Search code examples
timeoutkubernetesstartupprobe

Kubernetes livenessProbe shutdown during application startup


I am working with:

kubernetes 1.3.6

.. with this part in the deployment file of my application:

    livenessProbe:
      httpGet:
        path: /liveness
        port: 8082
      initialDelaySeconds: 120

.. so that when I describe the pod I got this

Liveness: http-get http://:8082/liveness delay=120s timeout=1s period=10s #success=1 #failure=3

My application often starts in 110-115 seconds, but sometimes it takes more (due to DB delays, external services retry, etc ..).

The problem I see is that when it takes more than 130/140 seconds (initialDelaySeconds + period), kubernetes forces the shutdown and the pod re-start from scratch. When you have a lot of replicas (50-60) it means that the full deployment sometimes takes 10-15 minutes more than the normal one. Obviously a solution is to increase the initialDelaySeconds, but then all the deployments will take a lot more time.

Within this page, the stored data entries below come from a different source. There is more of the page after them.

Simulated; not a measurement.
{"formula": "ScTi5Fe6", "space_group": "Immm", "property": "Bader charges", "method": {"name": "r²SCAN, with Bader's analysis of the density", "program": "our DFT code", "known_error": "In our tests on over 100 crystals, our DFT code's and VASP's mean charges of an element differed by 0.01 e in the median, and by about 0.3 e at most, in perchlorates, where our DFT code's match a calculation with all the electrons."}, "notes": ["A Bader charge is not an oxidation state: in a salt it's usually smaller, and in an alloy it also counts how the atoms share the space.", "Our own script averages the atoms' charges, and gives any maximum of the density on a bond between two like atoms of a non-metal or metalloid to those atoms.", "Electrons between the atoms, as in an electride, count as an atom's unless the density has a maximum there.", "The remaining notes are on the crystal's structure and ground state.", "r²SCAN puts the magnetic metals Cr, Fe and Co too low in energy beside many of their compounds, so one that has been made can seem unstable, most of all where that element is among its competing phases."], "values": {"mean_charges_e": {"Sc": 1.39, "Ti": 1.29, "Fe": -1.31}, "mean_basin_volumes_Å3": {"Sc": 9.5, "Ti": 9.6, "Fe": 16.4}}, "structure": {"cell": {"a": 4.188, "b": 5.929, "c": 12.562}, "sites": [["Sc", "2a", 0, 0, 0], ["Ti", "2d", 0.5, 0, 0.5], ["Ti", "4i", 0, 0, 0.3339], ["Ti", "4j", 0.5, 0, 0.1683], ["Fe", "4h", 0, 0.2405, 0.5], ["Fe", "8l", 0, 0.2546, 0.1702]], "relaxed_in": "r²SCAN", "starting_structure": "a calculated one from the Alexandria database"}, "ground_state": {"method": "r²SCAN", "program": "our DFT code", "energy_above_hull_meV_per_atom": 55, "magnetic_order": "none"}, "run_times": {"this_property": ["Our DFT code, r²SCAN single point with Bader charges (12 atoms, 560 k-points): 31 s on 4 vCPUs (AMD EPYC)."]}}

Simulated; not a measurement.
{"formula": "La2MgZn3", "space_group": "P-3m1", "property": "Bader charges", "method": {"name": "r²SCAN, with Bader's analysis of the density", "program": "our DFT code", "known_error": "In our tests on over 100 crystals, our DFT code's and VASP's mean charges of an element differed by 0.01 e in the median, and by about 0.3 e at most, in perchlorates, where our DFT code's match a calculation with all the electrons."}, "notes": ["Sites are numbered by element in the order of the structure's list, and are given only where an element's atoms differ by 0.05 e or more.", "A Bader charge is not an oxidation state: in a salt it's usually smaller, and in an alloy it also counts how the atoms share the space.", "Our own script averages the atoms' charges, and gives any maximum of the density on a bond between two like atoms of a non-metal or metalloid to those atoms.", "Electrons between the atoms, as in an electride, count as an atom's unless the density has a maximum there."], "values": {"mean_charges_e": {"La": 1.16, "Mg": 1.37, "Zn": -1.23}, "charges_of_unlike_sites_e": {"La1": 1.14, "La2": 1.21, "La3": 1.14, "Zn1": -1.22, "Zn2": -1.34, "Zn3": -1.12}, "mean_basin_volumes_Å3": {"La": 24.7, "Mg": 8.7, "Zn": 28.2}}, "structure": {"cell": {"a": 5.063, "c": 12.853}, "sites": [["La", "1a", 0, 0, 0], ["La", "1b", 0, 0, 0.5], ["La", "2d", "1/3", "2/3", 0.1862], ["Mg", "2d", "1/3", "2/3", 0.6595], ["Zn", "2c", 0, 0, 0.2588], ["Zn", "2d", "1/3", "2/3", 0.4197], ["Zn", "2d", "1/3", "2/3", 0.9016]], "relaxed_in": "r²SCAN", "starting_structure": "a guess, made by putting other elements into a known structure and scaling its cell"}, "ground_state": {"method": "r²SCAN", "program": "our DFT code", "energy_above_hull_meV_per_atom": 36, "magnetic_order": "none"}, "run_times": {"this_property": ["Our DFT code, r²SCAN single point with Bader charges (12 atoms, 400 k-points): 38 s on 4 vCPUs (AMD EPYC)."]}}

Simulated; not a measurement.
{"formula": "Co2SbAs", "space_group": "Pmmn", "property": "Mössbauer parameters", "of": {"nucleus": "121Sb"}, "method": {"name": "r²SCAN", "program": "dft", "known_error": "In our tests its isomer shifts missed 16 measured ones by 0.5 mm/s on average, and its quadrupole couplings missed 83 measured ones of various elements, three of them Sb's, by 10% in the median."}, "notes": ["The parameters are for atoms at rest. Velocities are for the γ ray of 37.13 keV. The coupling is eQVzz, for the ground level's tabulated quadrupole moment Q of −543 mb (Stone, IAEA, INDC(NDS)-0833, 2021).", "The hyperfine field rests on the calculated magnetic order, leaves out its orbital and dipolar parts, and isn't given as a value. At Sb in Pd₂MnSb it was 15% too large (Phys. Rev. C 13, OSTI 7362589).", "The isomer shift is against InSb, from the density at the nucleus by a straight line that is fitted to the measured shifts of 16 sites. In our tests that line put InSb itself at +0.47 mm/s, and not at zero. How well it ranks similar crystals hasn't been tested.", "Spin–orbit coupling is left out, which can move the gradients at and beside Sb. In our tests it moved some heavy elements' by next to nothing, and Bi's in Bi₂Se₃ by over half.", "The gradients are those of the magnetic state, whose order, uneven filling of the orbitals or slight distortion can give a site a gradient or an asymmetry that the structure's symmetry forbids.", "The remaining notes are on the crystal's structure and ground state.", "r²SCAN puts the magnetic metals Cr, Fe and Co too low in energy beside many of their compounds, so one that has been made can seem unstable, most of all where that element is among its competing phases."], "caution": "The crystal's structure or ground state is in some doubt; see the notes after the results.", "values": {"sites": {"Sb": {"isomer_shift_mm_per_s": 0.95, "quadrupole_coupling_mm_per_s": -5.53, "Vzz_1e21_V_per_m2": 12.6, "asymmetry": 0.31, "Vzz_axis": "along b", "contact_hyperfine_field_T": null}}}, "structure": {"origin_choice": 2, "cell": {"a": 3.708, "b": 5.106, "c": 6.367}, "sites": [["Co", "4e", 0.25, 0.0055, 0.2238], ["Sb", "2a", 0.25, 0.25, 0.5844], ["As", "2b", 0.25, 0.75, 0.9148]], "relaxed_in": "r²SCAN", "starting_structure": "a calculated one from the Open Quantum Materials Database"}, "ground_state": {"method": "r²SCAN", "program": "dft", "energy_above_hull_meV_per_atom": 64, "magnetic_order": "antiferromagnetic"}, "notes_on_the_results": {"notes": ["At Sb the calculation gives a contact hyperfine field of zero.", "By Löwdin's projections, Sb's valence shell holds 1.66 s and 3.40 p electrons, of which the p orbital along the axis of Vzz holds 1.07 electrons, and the two across it 1.16 each on average. These counts move charge from anions to cations, so they compare only between sites with like neighbours, and to about 0.03 electron. In our tests an imbalance of under 0.2 electron followed the gradient poorly. In a few test crystals an s electron was worth about −19 mm/s of shift, and a p electron +1.", "The remaining notes are on the crystal's structure and ground state.", "Learned potentials relaxed some other structures of this formula and put them higher, and DFT didn't calculate them, so one may still be lower.", "DFT often gives a metal weak moments that the real one lacks, so this one's may not be real.", "In its magnetic order, a distortion strains the crystal by up to 0.2%, which is averaged out in the structure that is given."]}, "run_times": {"this_property": ["r²SCAN single point with electric field gradients, 2 runs (16 atoms, spin-polarised): 42 s (360 k-points) and 1.8 min (880 k-points) on 16 vCPUs (AMD EPYC).", "r²SCAN single point (16 atoms, 384 k-points, spin-polarised): 61 s on 16 vCPUs (AMD EPYC).", "Together these used 57 vCPU-minutes."]}}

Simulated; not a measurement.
{"formula": "Rb3LaBi2S6", "space_group": "C2/m", "property": "Bader charges", "method": {"name": "r²SCAN+rVV10, with Bader's analysis of the density", "program": "our DFT code", "known_error": "In our tests on over 100 crystals, our DFT code's and VASP's mean charges of an element differed by 0.01 e in the median, and by about 0.3 e at most, in perchlorates, where our DFT code's match a calculation with all the electrons."}, "notes": ["A Bader charge is not an oxidation state: in a salt it's usually smaller, and in an alloy it also counts how the atoms share the space.", "Our own script averages the atoms' charges, and gives any maximum of the density on a bond between two like atoms of a non-metal or metalloid to those atoms.", "The values leave out spin–orbit coupling.", "The remaining notes are on the crystal's structure and ground state.", "Without spin–orbit coupling, the gap in r²SCAN+rVV10 of a compound of Pb, Bi or Po can be far wider than the real one, as it is in PbTe and Bi₂Te₃.", "With spin–orbit coupling a gap in r²SCAN+rVV10 is usually too narrow, so it needn't be nearer the real one than the gap without."], "values": {"mean_charges_e": {"Rb": 0.8, "La": 1.92, "Bi": 1.38, "S": -1.18}, "mean_basin_volumes_Å3": {"Rb": 27.8, "La": 21.5, "Bi": 22.5, "S": 33.0}}, "structure": {"cell": {"a": 7.254, "b": 12.572, "c": 8.007, "beta": 107.61}, "sites": [["Rb", "2a", 0, 0, 0], ["Rb", "4g", 0, 0.333, 0], ["La", "2d", 0, 0.5, 0.5], ["Bi", "4h", 0, 0.1666, 0.5], ["S", "4i", 0.2289, 0, 0.7024], ["S", "8j", 0.2366, 0.3307, 0.7023]], "relaxed_in": "r²SCAN+rVV10", "starting_structure": "a calculated one from the Alexandria database"}, "ground_state": {"method": "r²SCAN+rVV10", "program": "our DFT code", "energy_above_hull_meV_per_atom": 0, "magnetic_order": "none"}, "run_times": {"this_property": ["Our DFT code, r²SCAN+rVV10 single point with Bader charges (12 atoms, 108 k-points): 11 s on 16 vCPUs (AMD EPYC)."]}}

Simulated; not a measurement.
{"formula": "Y2MgPt4Ge3", "space_group": "P-4m2", "property": "plasma frequency and Fermi velocity", "method": {"name": "r²SCAN", "program": "The DFT code and BoltzTraP2 26.3.1", "known_error": "In our tests on 28 metals, its plasma frequencies missed the measured ones by 13% in the median and were mostly too high, most of all in the magnets Fe and FeSn, at 1.7 and 2.6 times the measured."}, "notes": ["BoltzTraP2 interpolated the bands from 702 irreducible k-points. The sums over the Fermi surface are at 300 K, without spin–orbit coupling. The plasma frequency is Drude's, unscreened. All electrons are taken to have one mean free path λ, which isn't calculated. Correlations that make electrons heavier are left out."], "values": {"plasma_frequency_eV": 4.19, "rms_fermi_velocity_1e5_m_per_s": 4.37, "resistivity_times_mean_free_path_1e-16_ohm_m2": 13.3, "lowest_plasma_frequency_eV": 4.16, "highest_plasma_frequency_eV": 4.24, "resistivity_times_mean_free_path_along_best_axis_1e-16_ohm_m2": 12.4, "resistivity_times_mean_free_path_along_worst_axis_1e-16_ohm_m2": 15.5}, "structure": {"cell": {"a": 4.114, "c": 10.944}, "sites": [["Y", "2g", 0, 0.5, 0.2578], ["Mg", "1a", 0, 0, 0], ["Pt", "1c", 0.5, 0.5, 0.5], ["Pt", "1d", 0, 0, 0.5], ["Pt", "2g", 0, 0.5, 0.8537], ["Ge", "1b", 0.5, 0.5, 0], ["Ge", "2g", 0, 0.5, 0.6344]], "relaxed_in": "r²SCAN", "starting_structure": "a calculated one from the Alexandria database"}, "ground_state": {"method": "r²SCAN", "program": "dft", "energy_above_hull_meV_per_atom": 57, "magnetic_order": "none"}, "notes_on_the_results": {"notes": ["The plasma frequency is 4.16 eV in the ab plane and 4.24 along c, with a root mean square of 4.19. On their own k-mesh, these sums have 0.65 states per eV and atom at the Fermi level.", "The resistivity times λ is 12.4 × 10⁻¹⁶ Ω m² in the ab plane and 15.5 along c, with a harmonic mean of 13.3."]}, "run_times": {"this_property": ["r²SCAN single point with band energies (10 atoms, 256 k-points, bands at 50 k-points): 29 s on 4 vCPUs (AMD EPYC).", "r²SCAN single point with band energies, 6 runs (10 atoms, 256 k-points): from 10 s (bands at 126 k-points) to 31 s (bands at 702 k-points) on 16 vCPUs (AMD EPYC), summing to 2.3 min.", "BoltzTraP2, band interpolation and Boltzmann transport, 4 runs (10 atoms, 8 bands): from 3 s (50 irreducible k-points) to 6 s (702 irreducible k-points) on 4 vCPUs (Intel Xeon), summing to 17 s.", "Together these used 39 vCPU-minutes."]}}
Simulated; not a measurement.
{"formula": "NaPt2Se3", "space_group": "P6_3mc", "property": "orbital make-up of the electronic states", "method": {"name": "r²SCAN, with Löwdin's projections of the states", "program": "our DFT code", "known_error": "In our tests on 61 crystals, our DFT code and VASP agreed within 0.05 eV on a centre and 1 point on a share nine times in ten, but another choice of orbitals often changes a share by 10 to 60% of itself, and typically moves a centre by 0.1 eV, or by 0.3 for an early metal's d and 0.7 for a metal's p."}, "notes": ["Our DFT code projects the states on free atoms' orbitals, made orthogonal by Löwdin's method, and our own script averages over energy, so counts and shares are approximate.", "A shell's centre is the mean energy of the middle 80% of its filled states, over all its element's atoms, and its marks are the means around their 10% and 90% points. Its count includes its share of the bonds, so a formally empty shell has one too.", "Energies are from the valence-band top, and states are counted down to −12 eV, or −17 for Se 4p. A shell may have gaps between its marks, so its centre is a mean and needn't be a level. Weight in a distant band can pull a mark far out, and the centre too.", "The shares of the highest filled and the lowest empty state are means over any states that are degenerate with them. Those within 0.3 eV can differ, since a flatter band nearby can outweigh that state.", "The rest of the states lies in shells that aren't named, such as most elements' outer s, or in no orbital, as between the atoms. Most metals' empty p shells aren't projected on, so their neighbours' counts and shares take in part of that weight.", "These states are calculated without spin–orbit coupling, which would split Pt 5d and Se 4p.", "The remaining notes are on the crystal's structure and ground state.", "The gap in r²SCAN is typically 20 to 30% too narrow, by our tests.", "With spin–orbit coupling a gap in r²SCAN is usually too narrow, so it needn't be nearer the real one than the gap without."], "caution": "The crystal's structure or ground state is in some doubt; see the notes after the results.", "structure": {"cell": {"a": 7.418, "c": 11.555}, "sites": [["Na", "2a", 0, 0, 0], ["Na", "2b", "1/3", "2/3", 0.1216], ["Pt", "2b", "1/3", "2/3", 0.8066], ["Pt", "6c", 0.1659, 0.8341, 0.314], ["Se", "6c", 0.16, 0.84, 0.7034], ["Se", "6c", 0.4988, 0.5012, 0.4194]], "relaxed_in": "r²SCAN", "starting_structure": "a calculated one from the Materials Project"}, "values": {"filled_shells": {"Pt 5d": {"electrons_per_atom": 8.7, "centre_eV": -2.64, "lower_mark_eV": -5.1, "upper_mark_eV": -0.7}, "Se 4p": {"electrons_per_atom": 4.4, "centre_eV": -3.04, "lower_mark_eV": -5.5, "upper_mark_eV": -0.4}}, "shares_within_0.3_eV_of_the_valence_band_top_percent": {"Se 4p": 65, "Pt 5d": 32, "the rest": 4}, "shares_within_0.3_eV_of_the_conduction_band_bottom_percent": {"Se 4p": 52, "Pt 5d": 34, "the rest": 14}, "shares_of_the_highest_filled_state_percent": {"Se 4p": 62, "Pt 5d": 35, "the rest": 3}, "shares_of_the_lowest_empty_state_percent": {"Se 4p": 44, "Pt 5d": 38, "the rest": 17}}, "ground_state": {"method": "r²SCAN", "program": "our DFT code", "energy_above_hull_meV_per_atom": 0, "magnetic_order": "none"}, "notes_on_the_results": {"notes": ["The remaining notes are on the crystal's structure and ground state.", "The ground state's band edges weren't searched for again with spin–orbit coupling, so its gap with that may be too wide."]}, "run_times": {"this_property": ["Our DFT code, r²SCAN single point with density of states (24 atoms, 48 k-points, 405-point k-mesh for the density of states): 65 s on 16 vCPUs (AMD EPYC)."]}}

I had a look here and there's nothing that seems to solve this problem: http://kubernetes.io/docs/api-reference/v1/definitions/#_v1_probe

Ideally I would like to have something that works in the opposite way: not an "initialDelaySeconds", but a maximum amount of time to start the pod. If that time passes, kubernetes forces the pod shutdown and tries another time.


Solution

  • I finally ended up with a good solution, that at the moment works perfectly!

    I set:

    • readinessProbe.initialDelaySeconds: equals to the minimum startup time of the application
    • livenessProbe.initialDelaySeconds: equals to the maximum startup time of the application + couple of seconds

    So that kubernetes (after readinessProbe.initialDelaySeconds) starts to check readiness probe in order to add the pod to the balancing. Then (after livenessProbe.initialDelaySeconds) it starts to check also the liveness probe, in case the pod needs restarting.